In Manhattan’s Curry Row, Innovate or Die

From bohemian to Instagrammable, South Asian vendors in Curry Row in the East Village must change to fit with the times — or fail.

Meghna Rao

July 31, 2019

In Manhattan’s Curry Row, Innovate or Die
Apna Masala (Meghna Rao)

To the outsider in the early 90s, Curry Row, a strip of Indian restaurants in Manhattan’s East Village, must have looked like magic. It inspired legends. One popular one: a long underground tunnel connected all of the restaurants on the block, and waiters would run through them trading spices and secrets. How else could they have been so efficient?

Though several of its institutions have shut down, Curry Row still looks like magic today. Year-round Christmas lights dangle outside of Panna II on 6th Street and 1st Avenue, an Indian BYOB restaurant. Once you enter, you can barely move your head without risking hitting a hanging light or red chili pepper. It’s an

experience. In fact, Milon right next door also offers those things — BYOB and lights — and so does Royal Bangladesh, just downstairs in the same building. If Panna II, Milon, and Royal Bangladesh are packed, as they usually are on weekends, there’s also Apna Masala, which is almost always empty because it’s tucked away on the corner. 

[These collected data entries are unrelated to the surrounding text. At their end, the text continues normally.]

First-principles data

Tl3TbAs2O6 (P-3m1) by r2SCAN shifted to the HSE06 gap → refractive index in the long-wavelength limit 2.17, high-frequency dielectric constant 4.72, n(589 nm) 2.27, long-wavelength Δn 0.020, birefringence value (Δn) at λ = 589 nm 0.043, V-number 17
NaNdCu2F8 (I422) by r2SCAN shifted to the HSE06 gap → refractive index in the long-wavelength limit 1.49, high-frequency dielectric constant 2.21, n(589 nm) 1.50, long-wavelength Δn 0.024, birefringence value (Δn) at λ = 589 nm 0.026, V-number 82
C12H18Au2CuN6 (P21) by r2SCAN+rVV10 shifted to the HSE06 gap → refractive index in the long-wavelength limit 1.75, high-frequency dielectric constant 3.05, n(589 nm) 1.78, long-wavelength Δn 0.120, birefringence value (Δn) at λ = 589 nm 0.128, V-number 26
Li2VF5·H2O (P-1) by r2SCAN+U shifted to the HSE06 gap → refractive index in the long-wavelength limit 1.46, high-frequency dielectric constant 2.12, n(589 nm) 1.46, long-wavelength Δn 0.065, birefringence value (Δn) at λ = 589 nm 0.068, V-number 72
C4H8ErNO8 (P21) by r2SCAN+rVV10 shifted to the HSE06 gap → refractive index in the long-wavelength limit 1.61, high-frequency dielectric constant 2.60, n(589 nm) 1.63, long-wavelength Δn 0.049, birefringence value (Δn) at λ = 589 nm 0.053, V-number 57
NaAg2CeBr6 (R3) by r2SCAN+U shifted to the HSE06 gap → refractive index in the long-wavelength limit 1.88, high-frequency dielectric constant 3.52, n(589 nm) 1.92, long-wavelength Δn 0.004, birefringence value (Δn) at λ = 589 nm 0.005, V-number 28
Ca2PbMgBr8 (P2/m) by r2SCAN+rVV10 shifted to the HSE06 gap → refractive index in the long-wavelength limit 1.92, high-frequency dielectric constant 3.67, n(589 nm) 1.97, long-wavelength Δn 0.064, birefringence value (Δn) at λ = 589 nm 0.071, V-number 23
Ca2TeO5 (C2/c) by r2SCAN shifted to the HSE06 gap → refractive index in the long-wavelength limit 1.83, high-frequency dielectric constant 3.33, n(589 nm) 1.85, long-wavelength Δn 0.032, birefringence value (Δn) at λ = 589 nm 0.034, V-number 43
Tl3Bi2InS6 (C2/m) by r2SCAN shifted to the HSE06 gap with spin–orbit coupling → refractive index in the long-wavelength limit 3.57, high-frequency dielectric constant 12.7, n(589 nm) 4.18, long-wavelength Δn 0.160, birefringence value (Δn) at λ = 589 nm 0.322, direct optical absorption onset E_onset at 1 μm⁻¹ 1.36 eV
ordered WTe0.5Se0.5S (P3m1) by r2SCAN+rVV10 shifted to the HSE06 gap → refractive index in the long-wavelength limit 3.66, high-frequency dielectric constant 13.4, n(589 nm) 4.05, long-wavelength Δn 0.815, birefringence value (Δn) at λ = 589 nm 0.900, direct optical absorption onset E_onset at 1 μm⁻¹ 1.18 eV
Zn2MnSiO6 (P21) by r2SCAN+U shifted to the HSE06 gap → refractive index in the long-wavelength limit 2.03, high-frequency dielectric constant 4.10, n(589 nm) 2.13, long-wavelength Δn 0.112, birefringence value (Δn) at λ = 589 nm 0.142, direct optical absorption onset E_onset at 1 μm⁻¹ 2.65 eV
TaVRu2Sb2 (Pm) by r2SCAN shifted to the HSE06 gap → refractive index in the long-wavelength limit 4.29, high-frequency dielectric constant 18.4, n(589 nm) 6.63, long-wavelength Δn 0.030, birefringence value (Δn) at λ = 589 nm 0.178, direct optical absorption onset E_onset at 1 μm⁻¹ 1.72 eV
NaH4I (Immm) by r2SCAN+rVV10 shifted to the HSE06 gap → refractive index in the long-wavelength limit 1.55, high-frequency dielectric constant 2.40, n(589 nm) 1.58, long-wavelength Δn 0.087, birefringence value (Δn) at λ = 589 nm 0.093, V-number 29
NaSr2LaSe4 (P2/m) by r2SCAN+rVV10 shifted to the HSE06 gap → refractive index in the long-wavelength limit 2.28, high-frequency dielectric constant 5.21, n(589 nm) 2.43, long-wavelength Δn 0.075, birefringence value (Δn) at λ = 589 nm 0.094, direct optical absorption onset E_onset at 1 μm⁻¹ 3.12 eV
CeMgTeO6 (P-31c) by r2SCAN shifted to the HSE06 gap → refractive index in the long-wavelength limit 2.02, high-frequency dielectric constant 4.07, n(589 nm) 2.09, long-wavelength Δn 0.020, birefringence value (Δn) at λ = 589 nm 0.029, V-number 17
Li7CmO6 (P1) by r2SCAN shifted to the HSE06 gap → refractive index in the long-wavelength limit 2.12, high-frequency dielectric constant 4.51, n(589 nm) 1.88, long-wavelength Δn 0.355, birefringence value (Δn) at λ = 589 nm 0.292, direct optical absorption onset E_onset at 1 μm⁻¹ 1.44 eV
Rb2NaNiF6 (I4/mmm) by r2SCAN+U shifted to the HSE06 gap → refractive index in the long-wavelength limit 1.53, high-frequency dielectric constant 2.35, n(589 nm) 1.55, long-wavelength Δn 0.054, birefringence value (Δn) at λ = 589 nm 0.060, V-number 27
Sr2Bi2O2Se3 (C2/m) by r2SCAN shifted to the HSE06 gap with spin–orbit coupling → refractive index in the long-wavelength limit 3.14, high-frequency dielectric constant 9.89, n(589 nm) 3.92, long-wavelength Δn 1.158, birefringence value (Δn) at λ = 589 nm 1.927, direct optical absorption onset E_onset at 1 μm⁻¹ 1.28 eV
LiPuI4 (P2/m) by r2SCAN+rVV10 shifted to the HSE06 gap → refractive index in the long-wavelength limit 2.00, high-frequency dielectric constant 3.98, n(589 nm) 2.06, long-wavelength Δn 0.068, birefringence value (Δn) at λ = 589 nm 0.079, V-number 21
C32H22CuN8O4S4 (P1) by r2SCAN+rVV10 shifted to the HSE06 gap → refractive index in the long-wavelength limit 1.96, high-frequency dielectric constant 3.85, n(589 nm) 2.07, long-wavelength Δn 0.425, birefringence value (Δn) at λ = 589 nm 0.532, direct optical absorption onset E_onset at 1 μm⁻¹ 1.70 eV
C16H18N4Na2O12V2 (P-1) by r2SCAN+rVV10 shifted to the HSE06 gap → refractive index in the long-wavelength limit 1.97, high-frequency dielectric constant 3.88, n(589 nm) 2.22, long-wavelength Δn 0.611, birefringence value (Δn) at λ = 589 nm 1.059, direct optical absorption onset E_onset at 1 μm⁻¹ 2.42 eV
Rb2UBrCl6 (P1) by r2SCAN+U shifted to the HSE06 gap → refractive index in the long-wavelength limit 1.69, high-frequency dielectric constant 2.86, n(589 nm) 1.54, long-wavelength Δn 0.088, birefringence value (Δn) at λ = 589 nm 0.201, direct optical absorption onset E_onset at 1 μm⁻¹ 1.70 eV
CuScSb2S5 (Cmc21) by r2SCAN+rVV10 shifted to the HSE06 gap → refractive index in the long-wavelength limit 3.01, high-frequency dielectric constant 9.04, n(589 nm) 3.44, long-wavelength Δn 0.201, birefringence value (Δn) at λ = 589 nm 0.270, direct optical absorption onset E_onset at 1 μm⁻¹ 1.85 eV
half-Heusler ThNiSn by r2SCAN shifted to the HSE06 gap → refractive index in the long-wavelength limit 4.97, high-frequency dielectric constant 24.7, n(589 nm) 3.57, direct optical absorption onset E_onset at 1 μm⁻¹ 0.63 eV, computed absorption onset relative to the band gap 0.06 eV, direct optical absorption onset E_onset at 10 μm⁻¹ 0.95 eV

Computed values

We ran r²SCAN on a neutral missing O atom (next to 3 Li, 1 Mg and 2 Ru) in Li2MgRuO4 [P2/m] (relative to the pure elements, supercell of 32 atoms) and found that its E_f is 3.9 eV.

We ran r²SCAN on a neutral interstitial N atom in ZrCoGa2 [Cmcm] (32-atom supercell) and found that its electronic DOS in a window of about ±0.4 eV centered on the Fermi energy is 0.494 states/eV per atom.

When substitutional B on the C site (site 3 of 3) in TaNb5C6 [R32] (sublattice concentration 1/12) is calculated with r²SCAN, the electronic DOS in a window of about ±0.4 eV centered on the Fermi energy is 0.400 states/eV per atom.

When TiTa4Mn5 [P4/mmm] is calculated with r²SCAN, the compression modulus is 239 GPa.

We ran HSE06 on the (010) surface of HfNbTi2C4 [Cm] (thickness t = 6.3 Å) and found that its workfunction is 3.3 eV.

When substitutional Pb on the Mn site in Ac2MnNiO6 [C2/m] (sublattice concentration 1/4) is calculated with r²SCAN, the net spin magnetic moment per cell is 17 μ_B and the highest spin magnetic moment among all atomic sites is 2.828 μ_B.

When the (100) surface of HfRhNiZn [I-4m2] (thickness t = 10.1 Å) is calculated with TASK, the electronic DOS in a window of about ±0.2 eV centered on the Fermi energy is 0.504 states/eV per atom.

When the (110) surface of Ag4Cu [I4/m] (thickness t = 13.4 Å) is calculated with HSE06, the workfunction is 4.0 eV.

We ran HSE03 on TaTe2H [R3m] and found that its theoretical widest DOS gap near the Fermi level EF is 1.636 eV and its theoretical ε(lowest unoccupied) − ε(highest occupied) is 1.636 eV.

When the (101) surface of MnIr2Al3 [P4/mmm] (thickness t = 11.2 Å) is calculated with r²SCAN, the electronic DOS in a window of about ±0.2 eV centered on the Fermi energy is 0.349 states/eV per atom, the spin polarization near EF is -24.54 % and the highest spin magnetic moment among all atomic sites is 3.850 μ_B.

We ran GGA-PBEsol on the (110) surface of Cs4KAu5 [P4/mmm] (11.7 Å film) and found that its conduction band minimum below the vacuum level is 2.5 eV.

We ran GGA-PBEsol on the (010) surface of HoH2O2Cl [P21/m] (thickness t = 3.6 Å) and found that its highest spin magnetic moment among all atomic sites is 3.840 μ_B.

When the (100) surface of BaCaZnP2 [Cmc21] (8.3 Å film) is calculated with r2SCAN+rVV10, the conduction band minimum below the vacuum level is 2.4 eV.

When Cd substituting for Al (12-fold site) in CoAg2Al2 [I4mm] (1 in 10) is calculated with r²SCAN, the electronic DOS in a window of about ±0.4 eV centered on the Fermi energy is 0.377 states/eV per atom, the spin polarization near EF is -20.92 % and the highest spin magnetic moment among all atomic sites is 1.232 μ_B.

When a (11-20)-oriented slab of PtFeO2 (approximately 8 Å thick, indexed in the ordered unit cell, with Co on the outermost Fe sites) is calculated with HSE03 (remark: doubtful: this k-mesh is coarse for a metal), the workfunction is 4.7 eV.

When AuAg4Ga [Amm2] is calculated with optB88-vdW, the electronic DOS in a window of about ±0.4 eV centered on the Fermi energy is 0.272 states/eV per atom.

When Mg substituting for Ca (15-fold site) in Ca2Ni12P7 [P-6] (1 in 4) is calculated with PET-MAD-S 1.6 (machine-learned potential), the energy of substitution is 1.4 eV.

When a neutral Se-on-In antisite defect (site 7 of 8) in a sheet of ordered InTe0.25Se0.375S0.375 (32-atom supercell) is calculated with r²SCAN, the net spin magnetic moment per cell is 1 μ_B and the highest spin magnetic moment among all atomic sites is 0.335 μ_B.

When GaAlSb2 [I-42d] is calculated with PET-OMAD-S+D3(BJ) (machine-learned potential), the compression modulus is 55 GPa.

When MgScZr2C [P4/mmm] is calculated with HSE06, the electronic DOS in a window of about ±0.4 eV centered on the Fermi energy is 0.411 states/eV per atom.

We ran PET-OMAD-S (machine-learned potential) on ordered Hf0.75Ti0.25TaSi [Amm2] and found that its polycrystalline shear wave velocity is 2.026 km s⁻¹ and its elastic-constant Debye temperature TD is 263.5 K.

We ran HSE06 on a (100)-oriented slab of CsCdAs (approximately 9 Å thick, indexed in the ordered unit cell, with Bi on the outermost As sites) and found that its conduction band minimum below the vacuum level is 2.4 eV.

We ran GGA-PBEsol on the (11-20) surface of BaMgAuAg [R3m] (thickness t = 9.5 Å) and found that its workfunction is 3.3 eV.

When the (311) surface of CaF2 [Fm-3m] (8.2 Å film) is calculated with HSE06, the theoretical bandgap energy is 7.3 eV. When bulk CaF2 (Fm-3m) is measured, the band gap is 11.6 eV.

When AlBiO4 [Cmmm] is calculated with MACE-MPA-0 (machine-learned potential), the volume is 12 Å3/atom.

We ran r²SCAN on HfZrMoGe2 [Cmmm] and found that its avg. distance from Zr to its 6 NNs is 2.782 Å.

When ordered Zr2Al0.75In0.25 [Imm2] is calculated with GGA-PBEsol, the compression modulus is 110 GPa.

We ran GGA-PBEsol on the (100) surface of BaIr2In5 [Immm] (thickness t = 8.7 Å) and found that its surface energy is 1.0 J/m2.

When the (100) surface of TaFe2Pt [I-4m2] (thickness t = 7.4 Å) is calculated with r²SCAN, the workfunction is 4.6 eV.

When Cs4IrS3O [P1] is calculated with GGA-PBEsol (remark: not the ground state), the volume is 31 Å3/atom.

We ran r²SCAN on ordered Ta0.5Nb0.5W [P4/mmm] and found that its electronic DOS in a window of about ±0.4 eV centered on the Fermi energy is 0.742 states/eV per atom.

When substitutional Si on the Ge site in SrCuPtGe2 [I-4m2] (sublattice concentration 1/10) is calculated with r²SCAN, the cell parameter a is 4.318 Å, the c-axis length is 10.28 Å, the average distance from the dopant site to its 5 nearest neighbors is 2.410 Å and the ΔV_atom/V_atom is -0.602 %.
Computed values

| Crystal | Space group | System | Theory | Remark | Result |
|---|---|---|---|---|---|
| a-In-Ga-O (cation ratio In:Ga = 1:1) | - | O atom (bonded to 2 In and 1 Ga; to 3 In and 1 Ga without the defect; 2.06 Å from the defect) at an O vacancy (charge +2; the missing O was bonded to 1 In and 2 Ga; nearest metals In at 2.1 Å, Ga at 2.2 Å, Ga at 2.3 Å, Ga at 2.7 Å and Ga at 3.2 Å) | r²SCAN | such values missed their lab check; a learned potential made the glass; includes a lasting rearrangement of the glass | quadrupole coupling C_Q of ¹⁷O -3.39 MHz; field-gradient asymmetry η 0.76 |
| gaseous CO⁺ | - | doublet, cation of: carbon monoxide | ωB97X-D3(BJ) | - | zero-point energy 0.144 eV; harmonic wavenumber 2324 cm-1 |
| Ru (0001), bare | - | HfI4 adsorbed on a full inhibitor layer of butylphosphonic acid (bound by BuPO3H2 → PC4H10O3* + ½ H2; 5.7 per nm²), 1.57 nm² of surface per supercell | rev-vdW-DF2//r2SCAN+rVV10 | not checked against measurements; the reference layer relaxed to a lower form | molecular adsorption energy (negative if bound) -0.50 eV |
| amorphous TiO2 with 4.1 OH/nm² | - | reaction O-H* + Hf(NMe2)4 → O-Hf(NMe2)3* + HNMe2 (Hf(NMe2)4 = tetrakis(dimethylamido)hafnium) at a full inhibitor layer of butylphosphonic acid (bound by BuPO3H2 + OH* → PC4H10O3* + H2O; 3.4 per nm²), less one molecule per cell,, 1.46 nm² of surface per supercell | optB88-vdW//r2SCAN+rVV10 | not checked against measurements; one patch of a glass that a learned potential made; the reference layer relaxed to a lower form; the separated products may be too high | reaction energy (from the separated reactants to the separated products) 0.79 eV |
| amorphous In-Ga-Zn oxide (In:Ga:Zn = 3:1:1) | - | O atom (bonded to 3 In; 3.19 Å from the defect) at interstitial H (charge -1; as H on metal; nearest metals In at 1.8 Å, In at 2.2 Å, Ga at 2.9 Å, In at 3.0 Å and Zn at 3.7 Å) | LAK on r2SCAN geometries | such values missed their lab check; a learned potential made the glass; usually not the lowest form at this charge; includes a lasting rearrangement of the glass | quadrupole coupling C_Q of ¹⁷O 4.63 MHz |
| CH3CH2CH2CH3* → CH3CH2CH2CH2* + H* on Al/Ir-terminated IrAl(110) | - | - | harmonic transition-state theory on rev-vdW-DF2 | this method missed its lab check on barriers | log10 of the forward rate constant in s⁻¹ (200 °C) 6.3; log10 of the forward rate constant in s⁻¹ (300 °C) 7.2; log10 of the forward rate constant in s⁻¹ (400 °C) 7.9; log10 of the backward rate constant in s⁻¹ (300 °C, per site at unit coverages) 5.9; log10 of the reaction probability per collision from the gas (300 °C) -4.8 |
| InGaZnO4 | P2/m | vacancy of O next to a vacancy of Zn, Ga and Zn ordered in rows, charge +1, spin 1/2, on the O site with 2 Ga and 2 Zn at a mean 1.99 Å, about C1 symmetry, nucleus: Ga with 4 O at 1.84 to 1.96 Å, 3.84 Å from the atom with the most spin | PBEsol on HSE06 geometries | the sign means little, as η is near 1 | quadrupole coupling eQVzz/h of ⁶⁹Ga 17.9 MHz |
| N_2O≡Si dangling bond near the Si(001)/Si2N2O interface | - | 3.4 Å into the amorphous Si2N2O from interface 2, total charge 0, reaction: Si-H + NH3 → Si-NH2 + H2 | HSE | one path at one site in one model; the bonds that change differ from those named; not checked against measurements | energy of the initial state relative to the neutral passivated site alone and NH3 in the gas 0.72 eV; energy of the transition state relative to the neutral passivated site alone and NH3 in the gas 3.21 eV; energy of the final state relative to the neutral passivated site alone and NH3 in the gas 2.22 eV |
| single Rh adatom at an A-type step on Rh(111) | - | - | GGA-PBEsol | - | energy at the step's foot relative to the terrace -1.303 eV |
| bare (111)-oriented copper surface | - | P atom (in Cl2OP; bonded to O and 2 Cl, and to Cu of the surface) of reacted POCl3 (split into Cl2OP (on Cu) and Cl (on Cu)), adsorbed at an areal density of 1.14/nm² | PBEsol ΔSCF on r2SCAN+rVV10 geometries | its lab check passed, but had no case like this; other products may be lower | core-level P 2p3/2 binding energy (from the Fermi level, calibrated to one measured line) 131.72 eV |
| MoO((CH3)3CN) adsorbed on Mo(110) | - | - | rev-vdW-DF2 | a ligand is bound by another atom than usual | C-N bond length within the adsorbate 1.48 Å; Mo-O bond length within the adsorbate 2.07 Å |
| gaseous SnHEt3⁺ | - | doublet, cation of: triethylhydridotin | ωB97X-D3(BJ) | - | zero-point energy 5.465 eV |
| interstitial O2 molecule in amorphous In-Ga-Zn oxide (In:Ga:Zn = 1:2:1) | - | void-edge site that at charge 0 holds triplet O2 bound end-on to Zn, O–Zn = 2.37 Å, distal O not bonded to a metal | HSE | a learned potential made the glass; not checked against measurements, and a related check on crystals missed; one site in one model; includes a lasting rearrangement of the glass | transition level below conduction band (0/-2) 0.75 eV; transition level below conduction band (0/-1) 0.82 eV; transition level below conduction band (-1/-2) 0.68 eV |
| amorphous HfO2 with 6.7 OH/nm² | - | reaction Ru(tmm)(CO)3 → Ru(tmm)(CO)2* + CO (Ru(tmm)(CO)3 = tricarbonyl(trimethylenemethane)ruthenium) at a full inhibitor layer of bis(dimethylamino)dimethylsilane (bound by SiMe2(NMe2)2 + H* → SiC4H12N* + C2H7N; 1.7 per nm²), in-plane cell area 1.19 nm², pressure of the gas 10 Pa | transition-state theory on r2SCAN+rVV10 | not checked against measurements; one patch of a glass that a learned potential made; with estimated vibrations | Arrhenius activation energy of the reaction from the adsorbed state (250 °C) 2.00 eV; log10 of the prefactor of the reaction from the adsorbed state in s⁻¹ (250 °C) 13.2; log10 of the rate constant of the reaction from the adsorbed state in s⁻¹ (250 °C) -6.0; log10 of the reverse rate constant in s⁻¹ (250 °C) 11.5; Arrhenius activation energy of desorption of the gaseous product (250 °C) 0.14 eV; log10 of the prefactor of desorption of the gaseous product in s⁻¹ (250 °C) 13.9 |
| vacuum-separated ZrO2 (011) slab containing 7 cation planes and constructed from the antipolar orthorhombic structure (space group Pbca) | - | indexing cell: 10.1 × 5.3 × 5.1 Å, adsorbates: none | PBEsol on r2SCAN+rVV10 geometries | not checked against measurements | surface energy (mean of both faces) 1.61 J/m2; energy relative to the bulk monoclinic (P21/c) phase 571.3 meV per cation; energy of the crystal that it was cut from relative to the bulk monoclinic (P21/c) phase 41.0 meV per cation; magnitude of the difference between its faces' vacuum levels 0.00 eV |
| a-Ga-Zn-O (cation ratio Ga:Zn = 1:5) | - | O atom (bonded to 1 Ga and 2 Zn; 2.70 Å from the defect) at interstitial H (charge +1; as a hydroxyl; nearest metals Ga at 2.3 Å, Zn at 2.6 Å, Ga at 2.7 Å, Zn at 2.9 Å and Zn at 3.1 Å) | HSE06 on r2SCAN geometries | such values missed their lab check; a learned potential made the glass; the sign means little, as η is near 1 | quadrupole coupling C_Q of ¹⁷O -4.51 MHz |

DFT results

Compound; Symmetry; System; Theory; Remark; Result
nickeline (NiAs); -; fixed MnAs cell; PBEsol; -; "mean distance to the closest neighbouring atom 2.465 angstrom; ⟨d⟩ from the Ni site to its 8 NNs 2.519 angstrom"
ordered Si₀.₅Ge₀.₅O₂; P2₁; -; PBE; doubtful; mean distance to the closest neighbouring atom 1.646 angstrom
TiSnSe₄; -; 2D form, biaxially strained in plane by +0.8%; PBEsol; -; "mean distance to the closest neighbouring atom 2.588 angstrom; thickness between the outermost atoms 3.125 angstrom; smallest first-neighbour distance of tin 2.693 angstrom; maximum distance from Sn to its first-shell neighbors 2.744 angstrom"
TiNb₅W₂C₄; Pm; uniaxial [001] strain of +1.6%, laterally clamped; PBEsol; -; "mean distance to the closest neighbouring atom 2.141 angstrom; smallest first-neighbour distance of niobium 2.157 angstrom; maximum distance from Nb to its first-shell neighbors 2.234 angstrom"
TiN; P-6m2; on the lattice of WN; PBE; -; "mean distance to the closest neighbouring atom 2.200 angstrom; ⟨d⟩ from the Ti site to its 6 NNs 2.200 angstrom"
CoNi₃Si₂; P2₁/m; +3.6% (001) biaxial strain, out-of-plane dimension fixed; PBEsol; -; "mean distance to the closest neighbouring atom 2.321 angstrom; smallest first-neighbour distance of silicon 2.284 angstrom; maximum distance from Si to its first-shell neighbors 2.881 angstrom"
ScCu; Pm-3m; on the lattice of ScAg; PBE; -; "mean distance to the closest neighbouring atom 2.978 angstrom; ⟨d⟩ from the Cu site to its 8 NNs 2.978 angstrom"
ordered AlP₀.₅Sb₀.₅; R3m; strained +1.2% in shear between [1-100] and [11-20]; PBE; -; "mean distance to the closest neighbouring atom 2.465 angstrom; smallest first-neighbour distance of phosphorus 2.387 angstrom; maximum distance from P to its first-shell neighbors 2.496 angstrom"
LiBiO₃; R-3c; fixed LiNbO₃ cell; PBE; -; "mean distance to the closest neighbouring atom 1.848 angstrom; ⟨d⟩ from the Bi site to its 6 NNs 2.065 angstrom"
ScNbC2; R-3m; +1% biaxial strain in the (0001) plane, other dimensions held; PBEsol; -; "mean distance to the closest neighbouring atom 2.250 angstrom; smallest first-neighbour distance of carbon 2.228 angstrom; maximum distance from C to its first-shell neighbors 2.316 angstrom"
CdZn5S3Se3; P3m1; +2.25% shear strain between [1-100] and [11-20]; PBE; -; "mean distance to the closest neighbouring atom 2.414 angstrom; smallest first-neighbour distance of zinc 2.345 angstrom; maximum distance from Zn to its first-shell neighbors 2.480 angstrom"
CsTlBr₃; Pm-3m; fixed CsTlCl₃ cell; PBE; -; "mean distance to the closest neighbouring atom 3.023 angstrom; ⟨d⟩ from the Br site to its 2 NNs 2.792 angstrom"
PtPdSi2; P21/m; +1.5% shear strain between [010] and [001]; PBE; -; "mean distance to the closest neighbouring atom 2.445 angstrom; smallest first-neighbour distance of palladium 2.443 angstrom; maximum distance from Pd to its first-shell neighbors 2.924 angstrom"
YLuO₃; R3c; uniaxial [11-20] strain of +1.5%, laterally clamped; PBEsol; -; "mean distance to the closest neighbouring atom 2.195 angstrom; smallest first-neighbour distance of lutetium 2.183 angstrom; maximum distance from Lu to its first-shell neighbors 2.301 angstrom"
Ag3In4; I4/mmm; +3% biaxial strain in the (001) plane, other dimensions held; LDA; -; "mean distance to the closest neighbouring atom 2.991 angstrom; smallest first-neighbour distance of silver 2.977 angstrom; maximum distance from Ag to its first-shell neighbors 3.171 angstrom"
ordered GaSe₀.₅S₀.₅; P-6m2; -; PBE+D3(BJ); -; "mean distance to the closest neighbouring atom 2.406 angstrom; lattice parameter along the a axis 3.680 angstrom; lattice parameter c 15.67 angstrom; ⟨d⟩ from the Ga site to its 4 NNs 2.418 angstrom"
Ba₂Zr₂Ti₃O₁₂; R-3; uniaxial [11-20] strain of +4.5%, laterally clamped; PBEsol; -; "mean distance to the closest neighbouring atom 2.006 angstrom; smallest first-neighbour distance of oxygen 1.852 angstrom; maximum distance from O to its first-shell neighbors 2.303 angstrom"
GeSe₂; -; 2D form, biaxially strained in plane by +1.6%; r²SCAN; -; "mean distance to the closest neighbouring atom 2.578 angstrom; thickness between the outermost atoms 2.951 angstrom; smallest first-neighbour distance of selenium 2.578 angstrom; maximum distance from Se to its first-shell neighbors 2.578 angstrom"
Sr₂CaTi₂O₇; I4mm; uniaxial [001] strain of +1.5%, laterally clamped; PBE; -; "mean distance to the closest neighbouring atom 2.110 angstrom; smallest first-neighbour distance of calcium 2.425 angstrom; maximum distance from Ca to its first-shell neighbors 2.781 angstrom"
Cu₃TeS₃Cl; R3m; strained +4.5% in shear between [1-100] and [11-20]; PBEsol; -; "mean distance to the closest neighbouring atom 2.290 angstrom; smallest first-neighbour distance of chlorine 2.421 angstrom; maximum distance from Cl to its first-shell neighbors 2.435 angstrom"
AgCu₂Ni; F-43m; fixed AgCu₂Al cell; PBE; -; "mean distance to the closest neighbouring atom 2.638 angstrom; ⟨d⟩ from the Ni site to its 8 NNs 2.638 angstrom"
ordered GaTe₀.₅Se₀.₅; P3m1; -; r²SCAN+D3(BJ); -; "mean distance to the closest neighbouring atom 2.496 angstrom; lattice parameter along the a axis 3.921 angstrom; lattice parameter c 16.41 angstrom; ⟨d⟩ from the Ga site to its 4 NNs 2.530 angstrom"
TiPt₂NiSi₄; Pm; +2.4% (010) biaxial strain, out-of-plane dimension fixed; PBE; -; "mean distance to the closest neighbouring atom 2.450 angstrom; smallest first-neighbour distance of nickel 2.394 angstrom; maximum distance from Ni to its first-shell neighbors 2.975 angstrom"
GeBiInTe₄; -; 2D form, biaxially strained in plane by -0.5%; PBE; -; "mean distance to the closest neighbouring atom 2.990 angstrom; thickness between the outermost atoms 10.80 angstrom; smallest first-neighbour distance of germanium 3.004 angstrom; maximum distance from Ge to its first-shell neighbors 3.005 angstrom"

It’s safe to say that the option to bring your own drinks and the festive lights, the latter of which some local business owners roll their eyes at and describe as garish, are what have allowed Panna and Milon to thrive (in the case of Apna Masala, just survive), despite abysmal ratings for their food. Their companions on Curry Row haven’t been as lucky: Gandhi Indian shut down in 2015 after 30+ years; Mitali East shut down earlier the same year after losing its lease (rumors say it was because the restaurant wasn’t paying rent on time).